**SELECTED EXCERPT**:
########################################

I'd say that bytestream.tell() is the correct position. Or should seek() return to the last position where the codec was in a default state without anything buffered? (This can't work for UTF-16, because the codec almost never is in the default state.)
That was my hope, yes (and I realize that UTF-16 is an exception). Consider UTF-8 though. If the chunk we read from the byte stream ended in the middle of a multi-byte character, the codec will have the first part of that character buffered. In general we want to subtract buffered data from the byte stream's position when reporting the position of the text stream. The idea is that if we later seek to the reported position, we should be reading the same character data. This can be accomplished in two ways: by backing up the byte stream to the previous character boundary, and resetting the decoder to neutral; or by positioning the byte stream to where it was originally and setting the state of the decoder to what it was before. However, backing up the byte stream has the advantage that no decoder state needs to be encoded in the position cookie.

########################################

According to the excerpt on byte stream positions and codecs, what advantage does backing up the byte stream have?

**EXTRACTED RECORDS**:
########################################

Calculated properties

Formula, System, Method, Remark, Result
clean (110)-oriented RuAl surface, "surface Ru atom (bonded to 6 Al and 4 Ru, and to Cl of the adsorbate; 0.1 Å above the adsorbate-free surface's top heavy atom; one of 3 alike) beside reacted TaCl5 (split into Cl4Ta (on Al and Ru) and Cl (on Al and Ru)), coverage = 1.00/nm2", PBEsol ΔSCF on r²SCAN+rVV10 geometries, "its lab check passed, but had no case like this; its calibration, in a metal, may not carry over; other products may be lower", "EB(Ru 3d5/2) (EF = 0, calibrated to one experimental line) 278.71 eV"
bare (0001)-oriented ruthenium surface, "surface Ru atom (bonded to H and 9 Ru; level with the adsorbate-free surface's top heavy atom; one of 3 alike) beside reacted HCl (split into Cl (on Ru) and H (on Ru)), coverage = 0.99/nm2", r²SCAN ΔSCF on r²SCAN+rVV10 geometries, other products may be lower, "EB(Ru 3d5/2) (EF = 0, calibrated to one experimental line) 279.68 eV; Ru 3d5/2 BE shift from the substrate signal -0.31 eV; initial-state part of BE(Ru 3d5/2) − BE(substrate Ru 3d5/2) -0.24 eV; final-state (screening) contribution to the Ru 3d5/2 binding energy shift from the substrate line -0.07 eV"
DFT results

At the r2SCAN on r2SCAN+rVV10 geometries level, a surface C atom (bonded to 3 H, and to C of the adsorbate; 0.6 Å below the adsorbate-free surface's top heavy atom) beside reacted CO2 (turned into C2H3O2 (with CH3 from the slab, on Si)) on TMS-functionalized α-cristobalite SiO2(101) with 2.4 O-TMS and 2.4 OH per nm² (coverage 0.61 per nm²) (remark: one of several forms of this termination; other products may be lower) shows a ground-state Bader charge of C of -0.01 e and a Bader charge of C with the core hole (hole charge included) of -1.13 e.

According to optB88-vdW//rev-vdW-DF2, C6H6 adsorbed on Ni(111) (remark: the same calculation in rev-vdW-DF2 missed its lab check) has an E_ads (negative if bound) of -1.63 eV and a ΔE_form (ref. CH4(g) and H2(g)) of 4.65 eV.

According to HSE06-D3(BJ)//r2SCAN+rVV10, the reaction [C2H3O2]* + Hf(OtBu)4 → OtBu* + [C2H3O2]Hf(OtBu)3* (Hf(OtBu)4 = tetrakis(tert-butoxo)hafnium) at a full inhibitor layer of acetic acid (bound by AcOH + OH* → C2H3O2* + H2O; 6.7 per nm²) on a-HfO2 slab with 6.7 surface OH per nm² (1.19 nm² cell) (remark: not checked against measurements; from a constrained structure, not a true saddle; one patch of a glass that a learned potential made; other bonds change too) has a transition-state energy referenced to the reactants at infinite separation of 1.04 eV.

At the rev-vdW-DF2 level, CC(O)CO(ads) on Mo(111) shows a q_Bader(ads) of -2.55 e, a ΔΦ upon adsorption (1 adsorbate per 1.2 nm²) of 0.20 eV and a maximum harmonic vibrational wavenumber of the adsorbate of 1262 cm^-1.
Computed values

r²SCAN predicts that Ag2TeI4 in I4/m (+1.6% biaxial strain in the (100) plane, other dimensions held) has a strain-induced change in total energy of 1.742 meV per atom and an average in-plane normal stress (+ tensile, − compressive) of 0.442 GPa.
vdW-DF2 gives LuAlCO in P6_3mc (remark: without LO-TO splitting) an ω_max(Γ) of 756 1/cm.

Computed values

* rhombohedral Hg₂Cd₃SeTe₄ in R3m, (112̄0)-oriented surface, 6.8-Å-thick slab: hybrid DFT (HSE06) calculated energy gap 1.85 eV
* ZrTiO₄ (zirconium titanium oxide), thin film exposing the (110) face, film thickness ca. 7 Å, Miller indices {100} in the underlying tetragonal lattice, S substitution at the outermost O positions: HSEsol calculated energy gap 1.93 eV
* orthorhombic intermetallic Pt₂Cu in Pnma: DFT-PBEsol calculated energy gap 0.00 eV
* tetragonal In₂AsBi in I4̄2d, (110)-oriented surface, 6.9-Å-thick slab: PBEsol+D3 (remark: doubtful: the gap is so narrow that the bands may be crossed or inverted) calculated energy gap 0.14 eV
* monoclinic KAuS₃ (potassium gold sulfide) in C2/c, (001)-oriented surface, 13.8-Å-thick slab: AM05 calculated energy gap 1.91 eV
* orthorhombic intermetallic VNi in Cmmm: DFT-PBEsol calculated energy gap 0.00 eV
* NbCrGaC in P63mc: hybrid DFT (HSE06) calculated energy gap 0.00 eV
* tetragonal Ag₂Ba₂SeTeF₂ in P4mm: hybrid DFT (HSE06) calculated energy gap 2.23 eV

Simulation summary

- SrC2-II (C2/c), -3% uniaxial strain along [001]: optB88-vdW average volume per atom 19.1 A^3/atom [experimental value: unstrained SrC2 (C2/c): volume 19.25 Å³/atom (diffraction)]
- orthorhombic intermetallic Er2V9Co3 (Cmcm): GGA-PBE average volume per atom 14.9 A^3/atom
- trigonal HgZn3O4 (mercury zinc oxide) (P3m1): GGA-PBE average volume per atom 13.6 A^3/atom
- monoclinic intermetallic PtNiAl2 (P21): GGA-PBEsol average volume per atom 13.3 A^3/atom
- β-cristobalite silica (Fd-3m), under uniaxial strain of +1.2% in the [001] direction: GGA-PBEsol average volume per atom 17.2 A^3/atom [experimental value: unstrained SiO2 (Fd-3m): volume 15.04 Å³/atom (diffraction)]
- rhombohedral BiScAl2O6 (bismuth scandium aluminum oxide) (R3): GGA-PBEsol average volume per atom 10.4 A^3/atom
- orthorhombic GaIn3SbAs3 (Pmm2), +1% (001) biaxial strain: DFT-LDA average volume per atom 28.2 A^3/atom
- Pb2SeTe (R-3m), -1% biaxial strain in the (0001) plane: GGA-PBE average volume per atom 32.1 A^3/atom
- rhombohedral LiAgTa2O6 (lithium silver tantalum oxide) (R3), -1% (0001) biaxial strain: MACE-MPA-0 (machine-learned potential) average volume per atom 11.8 A^3/atom
- NbRu2IrO8 (Imm2), at 10 GPa: r²SCAN+D3(BJ)-ATM average volume per atom 10.5 A^3/atom
- hexagonal hafnium disulfide (P63mc): PET-OMat-S+D3(BJ) (machine-learned potential) average volume per atom 21.8 A^3/atom
- corundum vanadium sesquioxide, under 15 GPa: DFT-LDA average volume per atom 8.7 A^3/atom [experimental value: V2O3 (R-3c) at ambient pressure: volume 9.91 Å³/atom (diffraction)]
- α-germanium telluride: SCAN average volume per atom 26.7 A^3/atom [experimental value: GeTe (Fm-3m): volume 26.81 Å³/atom (diffraction)]
- GaAl2P3 (P3m1): GGA-PBE average volume per atom 20.9 A^3/atom
- ZrTiO2 (P-6): GGA-PBEsol average volume per atom 11.4 A^3/atom
- monoclinic Sc4Se3Te3 (Cm): DFT-LDA average volume per atom 22.9 A^3/atom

Computed values

GGA-PBEsol gives Bi2ScFeO6 (R3) a net magnetization of 0.5 μB per atom.

r²SCAN gives the (110) Ru2FeSn surface (Fm-3m, No. 225) (film 4.3 angstroms in thickness) a net magnetization of 1.2 μB per atom.

GGA-PBE gives HfVS4 (P2/m, No. 10) a net magnetization of 0.2 μB per atom.

LDA predicts that the (110) L10 iron platinum surface (P4/mmm, No. 123) (film 3.8 angstroms in thickness) has a net magnetization of 1.8 μB per atom.

LDA predicts that the (001) RhCo2 surface (Immm, No. 71) (film 15.4 angstroms in thickness) has a net magnetization of 1.2 μB per atom.

GGA-PBEsol predicts that YMn2GeC (Cmcm, No. 63) has a net magnetization of 0.5 μB per atom.

r²SCAN+rVV10 gives the (001) surface of ferrite (iron) (film 21.2 angstroms in thickness) a net magnetization of 2.7 μB per atom.

GGA-PBE predicts that the (110) Fe2CoPd surface (P4/mmm, No. 123) (film 3.9 angstroms in thickness) has a net magnetization of 2.0 μB per atom.

r²SCAN+rVV10 predicts that a sheet of MnFePBr (Pmm2) (4 layers) has a net magnetization of 1.4 μB per atom.

GGA-PBE predicts that Fe2Ni (C2/m, No. 12) has a net magnetization of 1.9 μB per atom.

WC gives L12 Ni3Fe a net magnetization of 1.2 μB per atom. Experiment gives it a saturation moment per atom of 1.22 μB (single crystal, 300 K, atomically ordered, volume magnetization).

GGA-PBEsol gives the (100) CuMnAs surface (P4/nmm, No. 129) (film 5.3 angstroms in thickness) (remark: not the ground state) a net magnetization of 1.2 μB per atom.

GGA-PBE gives the (110) FeCoB surface (Fmmm, No. 69) (film 3.6 angstroms in thickness) a net magnetization of 1.1 μB per atom.

LDA gives a (111)-oriented slab of nickel (Ni) (thickness ≈ 10 Å, Fe substituted for the outermost Ni) a net magnetization of 1.3 μB per atom.

GGA-PBEsol predicts that Co3Ag3Cu3InPd2 (P3m1, No. 156) has a net magnetization of 0.4 μB per atom.

GGA-PBEsol gives the (001) rutile-type manganese(II) fluoride surface (film 9.9 angstroms in thickness) (remark: not the ground state) a net magnetization of 1.7 μB per atom.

Q: What does r2SCAN give for Y2NbB6 in P6/mmm?
A: The electrons per atom (filled shells, Y 4d) is 2.1, the band centre from the Fermi level (filled shells, Y 4d) is -3.37 eV, the electrons per atom (filled shells, Nb 4d) is 3.9, the band centre from the Fermi level (filled shells, Nb 4d) is -2.73 eV, the electrons per atom (filled shells, B 2p) is 2.4 and the band centre from the Fermi level (filled shells, B 2p) is -3.81 eV.

Task: estimate the r2SCAN result for Sr3PaO6 in R-3.
Answer: states at the Fermi level per eV per atom of its element (Sr 4d) 0.081, states at the Fermi level per eV per atom of its element (Pa 6d) 0.004, states at the Fermi level per eV per atom of its element (Pa 5f) 0.28 and states at the Fermi level per eV per atom of its element (O 2p) 0.57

DFT results

Q: What does r2SCAN+rVV10 give for La₃AgSiTe₇ (space group P6₃)?
A: The distance to the next valence band is 0.01 eV.

Task: estimate the r²SCAN result for Ti₂CoRhAs₂ (space group Pm).
Answer: distance to the next valence band 0.00 eV

Task: estimate the r²SCAN result for K₂TiSi₆O₁₅ (space group P1̄).
Answer: distance to the next valence band 0.22 eV

Q: What does r2SCAN+rVV10 give for Fr₂NiP₂ (space group Cmcm)?
A: The distance to the next valence band is 0.41 eV.

Q: What does r2SCAN+rVV10 give for Rb₃SBr (space group Pnma)?
A: The distance to the next valence band is 0.00 eV.

Task: estimate the r²SCAN result for In₃GaF₆ (space group Fm3̄m).
Answer: distance to the next valence band 1.59 eV

Task: estimate the r²SCAN result for SrY2O4 (space group Fd-3m).
Answer: distance to the next valence band 0.00 eV

Task: estimate the r²SCAN result for BaSnPoO6 (space group P312).
Answer: distance to the next valence band 0.00 eV

Q: What does r2SCAN+rVV10 give for Zn₃TeSe₂ (space group Cc)?
A: The distance to the next valence band is 0.01 eV.

Task: estimate the r²SCAN result for SrGa₂P₂ (space group P6₃/mmc).
Answer: distance to the next valence band 1.35 eV

Q: What does r²SCAN give for Li₃NdTb₂Se₆ (space group C2/m)?
A: The distance to the next valence band is 0.09 eV.

Task: estimate the r²SCAN result for Hf₂MoO₄(PO₄)₂ (space group Pbcn).
Answer: distance to the next valence band 0.00 eV

Q: What does r²SCAN give for NaCa2ReN4 (space group Pmn21)?
A: The distance to the next valence band is 0.00 eV.

Q: What does r2SCAN+U give for CoAsO₄ (space group I4₁md)?
A: The distance to the next valence band is 0.00 eV.

Task: estimate the r2SCAN+rVV10 result for LiAl₂(OH)₆Cl layered double hydroxide.
Answer: distance to the next valence band 0.00 eV

Q: What does r2SCAN+rVV10 give for C₁₅H₁₀BrNO₂ (space group Cc)?
A: The distance to the next valence band is 0.01 eV.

Within PBEsol, Mg2LaPrPt2In6 (Pmm2) is found to have a magnetic moment of 0.20 Bohr magnetons per atom.
HfZr2Fe2Co7 (C2) was studied in r2SCAN, where its magnetic moment equals 1.06 Bohr magnetons per atom.
The (100) surface of Sr2IrNiO6 (I4/m) (10.9 Å film) was studied in vdW-DF2, where its magnetic moment equals 0.30 Bohr magnetons per atom.
Within PBEsol, the Cr₂InCl₆(10-11) surface (P-31m, No. 162) (12.7 Å thick layer) is found to have a magnetic moment of 0.78 Bohr magnetons per atom.
the Fe₄Ni₅(100) surface (I4/mmm, No. 139) (11.3 Å thick layer) was studied in PBEsol, where its magnetic moment equals 1.57 Bohr magnetons per atom.
A (10-10) film of Mn3Sn (about 9 Å thick, with Ge for the outermost Sn) was studied in HSE06, where its magnetic moment equals 2.76 Bohr magnetons per atom.
A (100) film of YFe₄Ge₂ (approximately 7 Å thick) was studied in AM05, where its magnetic moment equals 0.67 Bohr magnetons per atom.
Within HSEsol, the Mn₂Ga₂Si(0001) surface (P-3m1, No. 164) (10.0 Å thick layer) is found to have a magnetic moment of 1.47 Bohr magnetons per atom.
the PtNi₄(110) surface (I4/m, No. 87) (4.0 Å thick layer) was studied in PBEsol, where its magnetic moment equals 0.68 Bohr magnetons per atom.
Within LDA, the Mn₂Ge(10-10) surface (P6₃/mmc, No. 194) (10.7 Å thick layer) is found to have a magnetic moment of 1.73 Bohr magnetons per atom.
CaMnSb₂ (P4/nmm, No. 129) was studied in TM (remark: not the ground state), where its magnetic moment equals 0.85 Bohr magnetons per atom.
Within HSE06, a (110) film of BaY₂Ag₃ (~8 Å thick, indexed on the ordered crystal's axes, outermost Ba replaced by Eu) is found to have a magnetic moment of 0.85 Bohr magnetons per atom.
the Ru₂CoAl₂(001) surface (I4/mmm, No. 139) (14.0 Å thick layer) was studied in LDA, where its magnetic moment equals 0.48 Bohr magnetons per atom.
Ba₂TiMnSe₆ (P-3m1, No. 164) was studied in LDA (remark: not the ground state), where its magnetic moment equals 0.28 Bohr magnetons per atom.
Within r2SCAN+rVV10, AgMnBr₃ (C2/m, No. 12) is found to have a magnetic moment of 1.00 Bohr magnetons per atom.
Within PBEsol+SOC, SrCo₂PAs (I4mm, No. 107) is found to have a magnetic moment of 0.12 Bohr magnetons per atom.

########################################

**ANSWER**:
No decoder state needs to be encoded in the position cookie.